The amount of life settlements business grew to $5.5 billion in life insurance policy face amounts in 2005, up from $3.3 billion in 2004, says Conning Research and Consulting Inc., Hartford.

Thanks to available capital and continued aggressive marketing, the market has grown from $2 billion in 2002, according to an earlier Conning estimate.

Life settlements are offered to seniors who hold cash-value life insurance policies they think they no longer want or need.

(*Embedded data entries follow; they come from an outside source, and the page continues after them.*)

Relaxed point defects in TiO2 (I41/amd)

Each is one defect in a periodic cell, named by the atoms that it adds and removes. Nearby atoms may have rearranged, and its site needn't be the most stable one. Unless it was free, the lattice is the bulk crystal's, which may come from another functional.

One interstitial H atom (HO48Ti24, charge +1), relaxed in r2SCAN:
73
Lattice="0 0 9.5834 -7.5558 7.5558 0 -9.4447 -1.8889 4.7917" pbc="T T T"
H -1.298 0.936 0.986
Ti -3.777 2.848 1.196
Ti -7.516 6.478 1.214
O -5.658 2.796 1.599
O -9.437 6.573 1.607
O -7.549 2.829 3.176
O -3.775 2.829 3.188
O -11.326 6.615 3.18
O -7.543 6.561 3.189
Ti -5.644 -0.944 3.595
Ti -9.437 2.836 3.566
Ti -5.662 2.83 3.592
Ti -9.439 6.605 3.581
O -9.394 0.931 4.036
O -5.661 0.943 4.001
O -1.859 0.949 3.981
O -13.203 4.721 3.991
O -9.446 4.721 4.006
O -5.648 4.718 3.997
O -5.631 -0.945 5.573
O -13.257 2.842 5.581
O -5.703 2.826 5.584
O -9.421 2.865 5.593
O -9.451 6.626 5.576
O -9.771 -0.945 5.656
Ti -5.664 0.935 5.98
Ti -1.908 0.969 5.972
Ti -9.422 1.08 6.01
Ti -13.205 4.726 5.979
Ti -5.653 4.706 5.982
Ti -9.443 4.781 5.992
O -7.568 0.85 6.38
O -11.333 1.004 6.399
O -3.778 0.958 6.384
O -11.326 4.721 6.393
O -15.119 4.814 6.378
O -7.551 4.751 6.399
O -1.89 0.945 7.965
O -9.437 0.985 7.981
O -5.668 0.954 7.968
O -13.223 4.705 7.962
O -5.661 4.718 7.969
O -9.439 4.753 7.979
Ti -7.552 0.936 8.378
Ti -11.337 0.958 8.382
Ti -3.779 0.951 8.378
Ti -15.102 4.721 8.388
Ti -11.335 4.725 8.382
Ti -7.547 4.719 8.358
O -7.551 -0.951 8.798
O -11.327 2.842 8.797
O -7.543 2.831 8.784
O -3.784 2.834 8.795
O -11.355 6.615 8.79
O -7.504 6.628 8.827
O -11.332 0.948 10.37
O -7.57 0.929 10.366
O -3.668 0.948 10.37
O -15.1 4.719 10.371
O -11.339 4.724 10.374
O -7.538 4.689 10.379
Ti -7.518 -0.971 10.774
Ti -11.333 2.843 10.779
Ti -7.541 2.776 10.777
Ti -11.321 6.607 10.771
O -9.439 -0.944 11.194
O -5.655 -0.914 11.18
O -13.218 2.828 11.184
O -9.438 2.833 11.19
O -7.545 -0.955 12.776
O -11.325 2.81 12.771
Ti -9.428 -0.943 13.099
Ti -13.22 2.832 13.173

One interstitial H atom (HO48Ti24, charge -1), loosely relaxed in r2SCAN:
73
Lattice="0 0 9.5834 -7.5558 7.5558 0 -9.4447 -1.8889 4.7917" pbc="T T T"
Ti -3.772 2.814 1.197
Ti -7.487 6.635 1.227
O -5.668 2.817 1.594
O -9.387 6.707 1.655
O -11.299 6.545 3.148
O -7.565 2.804 3.172
O -3.773 2.852 3.197
O -7.518 6.612 3.202
Ti -5.613 -0.961 3.556
Ti -9.457 2.838 3.58
Ti -5.666 2.819 3.58
Ti -9.426 6.627 3.601
O -9.467 0.94 3.977
O -5.632 0.936 3.982
O -1.891 0.952 4.006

The idea is to give seniors an alternative to surrendering their policies by offering them a settlement payment in return for signing the death benefit over to the life-settlement company.

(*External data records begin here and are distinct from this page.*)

Relaxed surfaces of ZnP4O11 (P-1)

Miller indices refer to the conventional cell with roughly a = 9.1 Å, b = 9.2 Å, c = 10.6 Å, alpha = 109.0°, beta = 108.2°, gamma = 90.9°. A slab's termination, or an adsorbate's site, needn't be the most stable one. Unless it was free, the lattice is the bulk crystal's, which may come from another functional.

A (010) slab (88 O, 32 P and 8 Zn atoms), relaxed in r2SCAN with the first 70 atoms held:
128
Lattice="9.141 0 0 3.3118 10.0872 0 0 0 31.7559" pbc="T T F"
O 7.313 2.248 11.349
O 4.958 2.95 11.34
O 6.706 4.759 11.451
O 2.009 4.896 11.681
O 3.757 6.705 11.792
O 10.542 7.407 11.784
P 8.929 7.548 11.994
O 3.294 1.345 12.197
P 2.334 6.216 12.215
P 4.739 7.886 12.331
O 9.584 1.905 12.438
O 8.86 8.997 12.713
O 3.887 8.996 12.8
O 8.547 6.488 12.957
O 5.814 7.321 13.165
Zn 6.824 5.589 13.535
P 3.517 1.328 13.738
O 7.414 0.269 13.788
O 5.013 4.722 13.842
O 2.36 6.334 13.803
O 5.05 0.974 13.918
P 9.372 9.84 13.91
Zn 0.353 0.483 14.004
O 3.45 2.809 14.209
O 7.724 3.891 14.203
O 2.556 0.434 14.382
O 10.082 4.522 14.655
P 4.387 3.934 14.926
P 8.88 3.519 15.037
O 9.408 2.144 15.102
P 1.943 5.597 15.145
O 9.066 8.936 15.153
O 3.221 4.829 15.6
O 7.094 6.341 15.593
O 3.4 9.51 15.727
O 5.172 3.364 16.029
O 10.619 6.532 16.162
O 5.351 8.045 16.156
O 8.647 3.937 16.603
P 6.629 7.276 16.611
O 4.993 0.642 16.653
P 8.833 9.354 16.718
P 4.185 8.939 16.83
O 7.631 8.352 17.101
O 2.704 2.353 17.374
O 5.122 10.064 17.547
O 9.989 8.982 17.553
O 9.351 1.812 17.838
Zn 4.907 2.303 17.752
P 8.341 3.033 17.846
O 3.559 8.152 17.914
P 1.743 1.458 18.018
O 6.987 2.517 17.968
O 6.212 6.539 17.953
Zn 10.889 7.285 18.221
O 2.758 5.552 18.591
O 9.166 6.385 18.799
O 4.685 3.877 18.956
O 8.853 3.876 19.043
O 4.817 0.881 19.318
P 3.833 4.987 19.424
P 6.238 6.658 19.541
O 1.966 1.441 19.558
P 8.784 5.326 19.762
O 7.171 5.466 19.972
O 4.815 6.168 19.963
O 6.564 7.977 20.075
O 11.007 8.114 20.305
O 7.088 0.538 20.407
O 3.614 9.924 20.416
O 3.554 6.457 6.99
O 7.864 3.961 7.277
O 5.552 4.998 7.595
O 8.795 0.839 7.852
P 4.209 5.81 8.105
O 8.542 7.74 8.122
P 6.889 4.49 8.194
O 6.155 9.166 8.759
Zn 8.395 9.492 8.925
P 8.446 0.027 8.999
O 3.528 4.893 9.078
O 7.425 5.718 9.097
P 8.686 6.643 9.106
O 5.042 6.863 9.058
O 3.592 8.786 9.166
O 10.371 9.585 9.25
O 6.394 3.444 9.332
O 9.937 5.924 9.36
P 5.075 8.38 9.38
Zn 1.848 4.152 9.752
O 2.853 2.393 9.988
O 9.313 3.207 10.217
O 4.758 0.699 10.276
O 8.951 0.671 10.414
O 8.317 7.597 10.599
P 3.937 1.825 10.796
P 6.402 3.438 10.907
O 5.387 8.351 10.945
P 8.941 2.07 11.112
P 5.461 0.716 20.644
O 3.185 4.523 20.81
P 11.311 9.435 20.849
P 1.323 0.961 20.96
O 9.396 5.276 21.157
O 5.45 2.115 21.342
O 9.644 2.088 21.48
O 8.4 9.666 21.539
O 2.407 0.393 21.768
Zn 6.725 8.721 22.004
P 3.497 4.493 22.376
O 7.776 6.949 22.396
O 11.319 9.429 22.424
O 7.342 3.288 22.506
O 4.98 4.088 22.59
O 3.53 6.01 22.698
P 9.027 6.231 22.65
O 10.288 7.155 22.659
O 5.044 7.98 22.678
P 5.955 2.759 22.757
Zn 9.318 3.381 22.831
O 2.417 3.707 22.997
O 9.171 5.133 23.634
P 10.824 8.384 23.562
P 4.363 7.063 23.65
O 5.606 1.947 23.904
O 3.02 7.875 24.161
O 9.849 8.912 24.479
O 5.018 6.416 24.766

A (01-1) slab (88 O, 32 P and 8 Zn atoms), relaxed in r2SCAN:
128
Lattice="9.141 0 0 3.454 11.0247 0 0 0 29.8556" pbc="T T F"
O 3.864 9.269 6.881
O 5.579 5.251 7.112
O 2.257 2.164 7.216
P 3.308 9.95 8.03
O 11.256 10.845 7.983
P 5.549 6.032 8.332
O 8.715 8.859 8.311
O 5.154 0.471 8.459
P 2.65 2.632 8.521
O 4.063 6.764 8.46
O 4.073 3.243 8.649
P 8.097 10.141 8.608
O 8.677 4.87 8.706
O 6.593 7.049 8.704
O 10.7 6.937 8.82
O 4.459 10.902 8.754
Zn 8.576 6.821 8.957
Zn 7.203 1.258 9.108
O 8.869 2.328 9.15
O 1.755 3.748 9.23
P 2.897 7.359 9.269
O 3.089 8.92 9.298
O 6.706 10.036 9.274
P 9.297 3.723 9.397
O 2.671 1.463 9.666
O 5.426 5.103 9.675
P 2.079 0.027 9.816
O 6.214 2.733 9.844
P 5.013 3.609 9.922
O 7.321 0.119 10.808
O 3.158 6.933 10.763
O 8.597 7.146 10.91
O 9.141 4.047 10.987
O 4.159 3.543 11.128
O 5.242 10.727 11.203
P 7.656 7.351 12.038
O 6.578 8.346 11.95
P 10.343 10.936 12.19
P 3.345 7.234 12.32
P 9.645 3.615 12.394
O 6.98 5.95 12.439
O 9.933 9.432 12.417
O 5.636 0.773 12.516
O 9.311 2.079 12.471
O 3.78 8.633 12.565
O 1.861 4.005 12.732
O 10.915 7.172 12.803
O 4.05 6.077 12.9
Zn 3.937 3.992 13.021
Zn 5.472 9.638 13.067
O 7.928 0.18 13.295
O 6.14 3.744 13.25
O 8.642 4.363 13.362
O 8.571 7.609 13.363
O 3.681 1.991 13.477
P 7.125 4.798 13.481
P 10.002 8.239 13.481
P 4.45 0.755 13.632
O 7.291 10.437 13.597
P 9.146 1.119 13.792
O 1.163 0.228 13.966
O 10.344 8.67 14.835
O 8.644 1.999 14.857
O 7.069 5.474 14.882
O 5.384 0.81 14.974
O 3.809 4.286 14.998
O 5.563 8.639 15.021
O 2.148 6.057 15.89
P 3.307 5.166 16.063
P 8.003 5.53 16.224
O 8.616 6.873 16.258
P 5.328 1.487 16.375
O 8.772 4.294 16.379
P 5.905 9.07 16.375
O 3.811 1.921 16.494
O 7.336 9.7 16.493
O 6.312 2.54 16.605
O 4.525 6.105 16.561
Zn 8.515 2.293 16.835
Zn 10.434 7.672 16.789
O 8.403 0.208 16.955
O 1.451 2.28 17.124
O 4.991 10.138 17.052
O 6.817 5.512 17.339
O 2.986 8.677 17.291
O 5.473 0.335 17.416
O 3.141 4.205 17.384
O 5.974 7.878 17.438
P 2.808 2.67 17.462
P 3.421 10.075 17.535
P 5.564 6.373 17.666
P 8.251 9.959 17.817
O 9.329 8.964 17.905
O 8.294 2.742 18.728
O 10.665 6.583 18.653
O 3.312 2.238 18.869
O 7.31 10.163 18.945
O 5.132 6.165 19.048
O 3.607 10.377 19.092
P 7.44 2.676 19.934
O 6.239 3.552 20.012
P 10.374 6.258 20.04
O 7.026 1.182 20.181
O 9.782 4.822 20.19
P 3.156 2.562 20.458
O 1.556 2.536 20.626
O 9.2 7.274 20.582
O 3.677 8.39 20.558
P 3.869 9.951 20.587
O 3.584 3.956 20.706
Zn 5.249 5.026 20.747
Zn 7.33 10.489 20.899
O 5.207 10.373 21.036
O 3.776 1.415 21.149
O 2.307 6.407 21.101
O 8.38 3.042 21.206
P 7.81 7.169 21.247
O 9.314 10.261 21.152
P 9.803 3.653 21.335
O 7.299 5.814 21.397
O 11.844 10.545 21.396
P 6.904 0.253 21.523
O 7.192 8.451 21.545
P 3.458 7.36 21.825
O 4.651 6.465 21.872
O 10.196 4.121 22.64
O 6.874 1.033 22.743
O 2.901 8.041 22.975

A (100) slab (88 O, 32 P and 8 Zn atoms), relaxed in r2SCAN:
128
Lattice="9.2055 0 0 -3.4754 10.032 0 0 0 32.7807" pbc="T T F"
O 1.828 0.515 7.104
O 3.795 1.94 7.827
O 6.096 1.077 7.921
O 5.691 3.653 7.879
O 6.546 7.274 8.034
P 2.555 0.927 8.284
P 5.177 2.388 8.335
P 7.184 0.236 8.623
O 3.363 8.85 8.688
O 0.038 9.774 8.9
O 8.38 0.918 9.077
O 1.93 1.608 9.463
P 6.58 7.143 9.478
O 5.196 2.136 9.919
O -1.888 5.765 9.921
Zn 0.357 2.517 10.096
O 1.069 7.796 10.052
O -1.514 8.203 10.119
P -0.061 8.736 10.073
O 7.85 3.372 10.332
O 5.366 7.321 10.348
O 1.233 4.317 10.417
Zn 3.385 7.621 10.351
O 3.468 3.499 10.986
P 7.358 4.624 10.988
P 4.928 3.003 11.226
O 5.745 4.318 11.181
P 2.375 4.627 11.292
O 3.003 5.971 11.313
O -0.027 9.687 11.362
O 3.382 9.158 11.609
O 0.338 1.506 11.825
O -1.279 5.043 12.289
O 5.096 2.125 12.373
O 2.007 4.228 12.823
O -0.869 7.887 12.872
P -0.285 9.241 12.882
P 0.58 0.682 13
P 3.891 9.246 13.002
O 5.521 9.36 13.012
O 2.036 0.289 13.304
O 3.73 7.784 13.647
O 0.861 9.615 13.732
O 5.829 6.31 13.801
O 6.906 0.253 13.932
Zn -1.232 6.26 13.938
P 1.994 5.085 14.144
O 1.061 6.205 14.165
Zn 5.238 1.361 14.293
O 0.168 1.518 14.279
O 3.531 5.453 14.341
P 4.541 6.666 14.374
O 6.512 2.901 14.599
O 3.552 2.346 14.8
O 1.757 4.031 15.268
O -1.12 4.788 15.322
P 7.343 3.545 15.619
O -1.5 7.51 15.614
P 0.169 1.373 15.859
P 2.738 2.887 15.908
O 4.642 7.085 15.87
O 1.597 1.808 16.295
O -0.802 2.509 16.298
O 9.053 0.044 16.376
O 5.458 0.788 16.405
O 2.633 8.356 16.482
O 0.234 9.056 16.486
O 6.394 3.779 16.911
P -0.907 7.977 16.873
P 1.662 9.491 16.921
O 3.331 3.355 17.167
P 3.694 7.319 17.161
O 2.951 6.077 17.459
O 0.074 6.833 17.513
O -1.721 8.519 17.981
O 4.525 7.964 18.182
P 6.496 4.198 18.406
O -1.7 5.411 18.439
O 1.663 9.347 18.502
Zn 5.798 9.503 18.487
O 0.77 4.66 18.616
P -0.163 5.78 18.637
O 7.606 0.579 18.849
Zn 3.063 4.605 18.843
O 0.97 1.249 19.048
O 5.207 4.554 18.98
O 7.307 3.08 19.133
O 3.271 0.543 19.477
P 4.726 0.151 19.78
O 5.516 1.504 19.769
P 7.145 1.618 19.779
P 2.116 1.623 19.899
O 2.7 2.978 19.909
O -0.176 6.637 19.957
O 5.941 8.739 20.408
O 3.11 5.821 20.492
O 1.493 9.358 20.956
O 7.655 1.706 21.172
O 1.858 1.177 21.419
O -1.172 4.893 21.468
P -0.544 6.237 21.488
O 5.291 6.546 21.6
P 6.109 7.861 21.555
P 3.679 6.24 21.793
O -1.637 7.366 21.795
Zn 7.651 3.243 22.43
O 5.67 3.544 22.432
O 0.598 6.548 22.364
O 3.186 7.492 22.449
P 1.892 2.128 22.708
O 3.345 2.662 22.661
O 0.762 3.068 22.729
Zn 1.474 8.347 22.684
O 3.719 5.099 22.86
O 5.841 8.728 22.862
P 4.456 3.722 23.303
O -0.099 9.257 23.318
O 2.656 9.947 23.704
O 1.793 1.091 23.88
O 7.673 2.014 24.093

George McKeon, an analyst at Conning, says a big reason for the recent growth is an increasing amount of cash life settlement firms have available for buying up life insurance policies.

Typical compensation for an agent arranging a life settlement is either 6% of the death benefit or a third of the excess of the settlement payment over the policy’s surrender value–whichever is less, according to Conning.

For a policy with a death benefit of $1.5 million, the typical payment would be $450,000, with a commission to the producer of close to $75,000, Conning estimates.

Life settlement providers are interested in policies covering clients 65 years old and older with face amounts of at least $1 million, says McKeon.

Once individuals who aren’t suitable candidates are eliminated, Conning projects perhaps 2% of qualifying policies would remain as the target market. That would amount to about $188 billion of insurance in force, Conning estimates.